Joshua Prince-Ramus is the founding principal and president of REX, where he leads the design of all projects. Joshua was the founding partner of OMA New York—the American affiliate of the Office for Metropolitan Architecture/Rem Koolhaas—until he rebranded that firm as REX in 2006. While REX was still known as OMA New York, Joshua was partner-in-charge of the Seattle Central Library and the Guggenheim-Hermitage Museum in Las Vegas, among many other cultural projects.

A former member of the TED Brain Trust, Joshua has shared REX’s design methodologies at the TED2006 and TEDxSMU conferences. He is the most recent recipient of the Marcus Prize, bestowed upon architects "on a trajectory to greatness.” Joshua has been credited as one of the “5 greatest architects under 50” by The Huffington Post, one of the world’s most influential young architects by Wallpaper*, and one of the twenty most influential players in design by Fast Company; he was also listed among “The 20 Essential Young Architects” by ICON magazine and featured as one of the “Best and Brightest” by Esquire magazine.

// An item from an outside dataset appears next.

0.1667, 1.0, 0.0695], ["C", 0.3333, 0.3333, 0.0695], ["C", 0.5, 0.6667, 0.0695], ["C", 0.5, 0.1667, 0.0695], ["C", 0.6667, 0.5, 0.0695], ["C", 0.8333, 0.8333, 0.0695], ["C", 0.6667, 1.0, 0.0695], ["C", 0.8333, 0.3333, 0.0695], ["C", 0.0, 0.6667, 0.0695], ["C", 0.0, 0.1667, 0.0695], ["Si", 0.1667, 0.5, 0.1115], ["Si", 0.3333, 0.8333, 0.1115], ["Si", 0.1667, 1.0, 0.1115], ["Si", 0.3333, 0.3333, 0.1115], ["Si", 0.5, 0.6667, 0.1115], ["Si", 0.5, 0.1667, 0.1115], ["Si", 0.6667, 0.5, 0.1115], ["Si", 0.8333, 0.8333, 0.1115], ["Si", 0.6667, 1.0, 0.1115], ["Si", 0.8333, 0.3333, 0.1115], ["Si", 0.0, 0.6667, 0.1115], ["Si", 0.0, 0.1667, 0.1115], ["C", 0.1667, 0.6667, 0.1254], ["C", 0.3333, 0.0, 0.1254], ["C", 0.1667, 0.1667, 0.1254], ["C", 0.3333, 0.5, 0.1254], ["C", 0.5, 0.8333, 0.1254], ["C", 0.5, 0.3333, 0.1254], ["C", 0.6667, 0.6667, 0.1254], ["C", 0.8333, 0.0, 0.1254], ["C", 0.6667, 0.1667, 0.1254], ["C", 0.8333, 0.5, 0.1254], ["C", 0.0, 0.8333, 0.1254], ["C", 0.0, 0.3333, 0.1254], ["Si", 0.1667, 0.6667, 0.1672], ["Si", 0.3333, 0.0, 0.1672], ["Si", 0.1667, 0.1667, 0.1672], ["Si", 0.3333, 0.5, 0.1672], ["Si", 0.5, 0.8333, 0.1672], ["Si", 0.5, 0.3333, 0.1672], ["Si", 0.6667, 0.6667, 0.1672], ["Si", 0.8333, 0.0, 0.1672], ["Si", 0.6667, 0.1667, 0.1672], ["Si", 0.8333, 0.5, 0.1672], ["Si", 0.0, 0.8333, 0.1672], ["Si", 0.0, 0.3333, 0.1672], ["C", 1.0, 0.5, 0.181], ["C", 0.1667, 0.8333, 0.181], ["C", 0.0, 0.0, 0.181], ["C", 0.1667, 0.3333, 0.181], ["C", 0.3333, 0.6667, 0.181], ["C", 0.3333, 0.1667, 0.181], ["C", 0.5, 0.5, 0.181], ["C", 0.6667, 0.8333, 0.181], ["C", 0.5, 1.0, 0.181], ["C", 0.6667, 0.3333, 0.181], ["C", 0.8333, 0.6667, 0.181], ["C", 0.8333, 0.1667, 0.181], ["Si", 1.0, 0.5, 0.2229], ["Si", 0.1667, 0.8333, 0.2229], ["Si", 0.0, 0.0, 0.2229], ["Si", 0.1667, 0.3333, 0.2229], ["Si", 0.3333, 0.6667, 0.2229], ["Si", 0.3333, 0.1667, 0.2229], ["Si", 0.5, 0.5, 0.2229], ["Si", 0.6667, 0.8333, 0.2229], ["Si", 0.5, 1.0, 0.2229], ["Si", 0.6667, 0.3333, 0.2229], ["Si", 0.8333, 0.6667, 0.2229], ["Si", 0.8333, 0.1667, 0.2229], ["C", 0.1667, 0.6667, 0.2369], ["C", 0.3333, 0.0, 0.2369], ["C", 0.1667, 0.1667, 0.2369], ["C", 0.3333, 0.5, 0.2369], ["C", 0.5, 0.8333, 0.2369], ["C", 0.5, 0.3333, 0.2369], ["C", 0.6667, 0.6667, 0.2369], ["C", 0.8333, 0.0, 0.2369], ["C", 0.6667, 0.1667, 0.2369], ["C", 0.8333, 0.5, 0.2369], ["C", 0.0, 0.8333, 0.2369], ["C", 0.0, 0.3333, 0.2369], ["H", 0.1667, 0.6667, 0.2606], ["H", 0.3333, 0.0, 0.2606], ["H", 0.1667, 0.1667, 0.2606], ["H", 0.3333, 0.5, 0.2606], ["H", 0.5, 0.8333, 0.2606], ["H", 0.5, 0.3333, 0.2606], ["H", 0.6667, 0.6667, 0.2606], ["H", 0.8333, 0.0, 0.2606], ["H", 0.6667, 0.1667, 0.2606], ["H", 0.8333, 0.5, 0.2606], ["H", 0.0, 0.8333, 0.2606], ["H", 0.0, 0.3333, 0.2606], ["O", 0.3647, 0.8515, 0.7941], ["In", 0.7894, 0.9673, 0.6709], ["O", 0.5128, 0.2319, 0.6973], ["In", 0.9818, 0.3242, 0.9372], ["O", 0.7284, 0.4064, 0.7865], ["O", 0.7837, 0.7389, 0.8064], ["O", 0.167, 0.2007, 0.8341], ["O", 0.5948, 0.4949, 0.7437], ["O", 0.1246, 0.6223, 0.6929], ["O", 0.3277, 0.8331, 0.9186], ["O", 0.9915, 0.5004, 0.6433], ["O", 0.2773, 0.6565, 0.8576], ["O", 0.99, 0.6125, 0.8267], ["O", 0.3374, 0.1478, 0.9629], ["In", 0.7852, 0.6239, 0.7679], ["O", 0.9161, 0.6286, 0.883], ["O", 0.3996, 0.4521, 0.8386], ["Si", 0.3562, 0.4999, 0.6606], ["O", 0.6499, 0.8277, 0.6414], ["In", 0.3546, 0.8606, 0.8427], ["O", 0.1977, 0.5386, 0.913], ["O", 0.0433, 0.3284, 0.7415], ["O", 0.9937, 0.1464, 0.9135], ["O", 0.3962, 0.2352, 0.8068], ["O", 0.6854, 0.3734, 0.8642], ["Si", 0.8858, 0.0078, 0.8932], ["In", 0.5746, 0.6728, 0.8318], ["O", 0.4502, 0.0822, 0.8556], ["O", 0.7027, 0.6343, 0.8613], ["Si", 0.0825, 0.2761, 0.7723], ["O", 0.8095, 0.1463, 0.6441], ["O", 0.6577, 0.8203, 0.9636], ["In", 0.6022, 0.2848, 0.8224], ["O", 0.5223, 0.4898, 0.9632], ["O", 0.2208, 0.1081, 0.6986], ["O", 0.4926, 0.516, 0.6408], ["Si", 0.3299, 0.9775, 0.9361], ["O", 0.8045, 0.0755, 0.8731], ["O", 0.1806, 0.9228, 0.8334], ["In", 0.539, 0.9822, 0.7368], ["O", 0.4838, 0.7048, 0.9161], ["O", 0.6651, 0.3315, 0.6429], ["O", 0.4815, 0.9862, 0.6428], ["O", 0.7694, 0.2604, 0.9182], ["O", 0.0538, 0.3758, 0.8668], ["O", 0.1836, 0.8235, 0.6423], ["Si", 0.6775, 0.0084, 0.8168], ["In", 0.2877, 0.0072, 0.788], ["In", 0.9697, 0.1991, 0.8413], ["O", 0.8326, 0.0093, 0.82], ["O", 0.8469, 0.6877, 0.6433], ["In", 0.2381, 0.0878, 0.8699], ["O", 0.6137, 0.981, 0.6931], ["O", 0.3351, 0.8866, 0.7118], ["O", 0.7497, 0.2068, 0.7339], ["O", 0.9861, 0.8224, 0.6937], ["O", 0.3322, 0.6696, 0.9636], ["O", 0.943, 0.5856, 0.7514], ["In", 0.6429, 0.1487, 0.8817], ["O", 0.9945, 0.3106, 0.7979], ["Si", 0.6387, 0.8374, 0.929], ["O", 0.214, 0.8691, 0.9629], ["Si", 0.7367, 0.5271, 0.8819], ["In", 0.1384, 0.9618, 0.6632], ["O", 0.1538, 0.3196, 0.962], ["Si", 0.8364, 0.6826, 0.679], ["O", 0.912, 0.0933, 0.7088], ["O", 0.0034, 0.0025, 0.963], ["O", 0.4996, 0.1129, 0.9217], ["O", 0.4773, 0.112, 0.7616], ["O", 0.6628, 0.3431, 0.9644], ["O", 0.0286, 0.1043, 0.7677], ["In", 0.9398, 0.7772, 0.8435], ["In", 0.82, 0.9264, 0.7788], ["O", 0.7957, 0.1643, 0.9649], ["Si", 0.6464, 0.1255, 0.9419], ["In", 0.0617, 0.5699, 0.8682], ["In", 0.2717, 0.4476, 0.8795], ["O", 0.9859, 0.0021, 0.6438], ["O", 0.7728, 0.8543, 0.9089], ["In", 0.035, 0.9859, 0.7282], ["O", 0.1321, 0.9013, 0.7565], ["O", 0.4694, 0.7581, 0.7457], ["In", 0.6385, 0.1632, 0.6681], ["O", 0.6662, 0.4921, 0.9145], ["O", 0.4473, 0.6449, 0.7964], ["Si", 0.306, 0.3189, 0.8153], ["O", 0.8225, 0.8132, 0.744], ["O", 0.7035, 0.1629, 0.8287], ["O", 0.2019, 0.6133, 0.7675], ["O", 0.3924, 0.6174, 0.6887], ["Si", 0.9041, 0.239, 0.719], ["O", 0.5655, 0.8729, 0.8376], ["O", 0.3295, 0.641, 0.6405], ["Si", 0.3726, 0.2349, 0.6829], ["In", 0.1471, 0.7292, 0.7331], ["Si", 0.6657, 0.4889, 0.9503], ["In", 0.3656, 0.7981, 0.6733], ["Si", 0.328, 0.6872, 0.9286], ["O", 0.3796, 0.388, 0.6869], ["In", 0.6163, 0.3093, 0.7426], ["O", 0.8445, 0.5389, 0.6886], ["O", 0.8064, 0.6324, 0.9635], ["O", 0.71, 0.711, 0.6902], ["Si", 0.9737, 0.5042, 0.6785], ["O", 0.2854, 0.2751, 0.8949], ["O", 0.6575, 0.9844, 0.7808], ["In", 0.984, 0.5005, 0.789], ["O", 0.9196, 0.3404, 0.6909], ["O", 0.3374, 0.1695, 0.6471], ["O", 0.5135, 0.0209, 0.9667], ["O", 0.2219, 0.0038, 0.9129], ["In", 0.1741, 0.1536, 0.9371], ["O", 0.2045, 0.3676, 0.6446], ["O", 0.9849, 0.9675, 0.8703], ["O", 0.2503, 0.3511, 0.7836], ["In", 0.5345, 0.6198, 0.7193], ["O", 0.6423, 0.9882, 0.9224], ["O", 0.9968, 0.49, 0.9627], ["Si", 0.3727, 0.7141, 0.7771]]}, "definitions": "The barrier for holes is the channel's valence edge less the insulator's, and that for electrons is the insulator's conduction edge less the channel's. By our own rule, the glass's valence edge passes over one filled level for every 20 anions, which in oxides usually puts it 0.2 to 0.7 eV under the highest, and with nitrogen can put it further. Its conduction edge passes over up to as many empty levels that are spread over fewer than ten atoms.", "run_times": ["r²SCAN and HSE06 on the channel's crystal (8 atoms): 8 s on 16 vCPUs (Intel Xeon).", "melt, quench and vibrations of the glass with PET-MAD, 6 runs (116 atoms): 1,939 to 2,180 s each on 4 vCPUs (AMD EPYC).", "r²SCAN relaxation of the glass in the DFT code, 6 runs (116 atoms): 152 to 757 s each on 16 vCPUs (AMD EPYC, Intel Xeon).", "levels of the glass in the DFT code, once with HSE06 and twice with dielectric-dependent PBE0, 6 runs (116 atoms): 244 to 493 s each on 16 vCPUs (AMD EPYC, Intel Xeon).", "melt and quench of the insulator on the channel with PET-MAD, 10 runs (288 atoms): 584 to 1,911 s each on 16 vCPUs (AMD EPYC, Intel Xeon).", "r²SCAN relaxation of the stack in the DFT code, 10 runs (384 atoms): 197 to 562 s each on 16 vCPUs (AMD EPYC, Intel Xeon)."]}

Joshua is a frequent contributor to architectural academia, convinced that—if architecture is to evolve—professionals have a responsibility to improve the profession from within. He has been Eero Saarinen Visiting Professor at Yale University and Cullinan Visiting Professor at Rice University, and has been a visiting professor at Columbia University, Harvard University, the Massachusetts Institute of Technology (MIT), and Syracuse University. He lectures frequently at universities and symposiums around the world.

Joshua holds a Master of Architecture from Harvard University, where he earned the inaugural Araldo Cossutta Fellowship and the SOM Fellowship, and a Bachelor of Arts in Philosophy with distinction in the major, magna cum laude, from Yale University. He is a registered architect in the U.S. and the Netherlands, and is NCARB certified.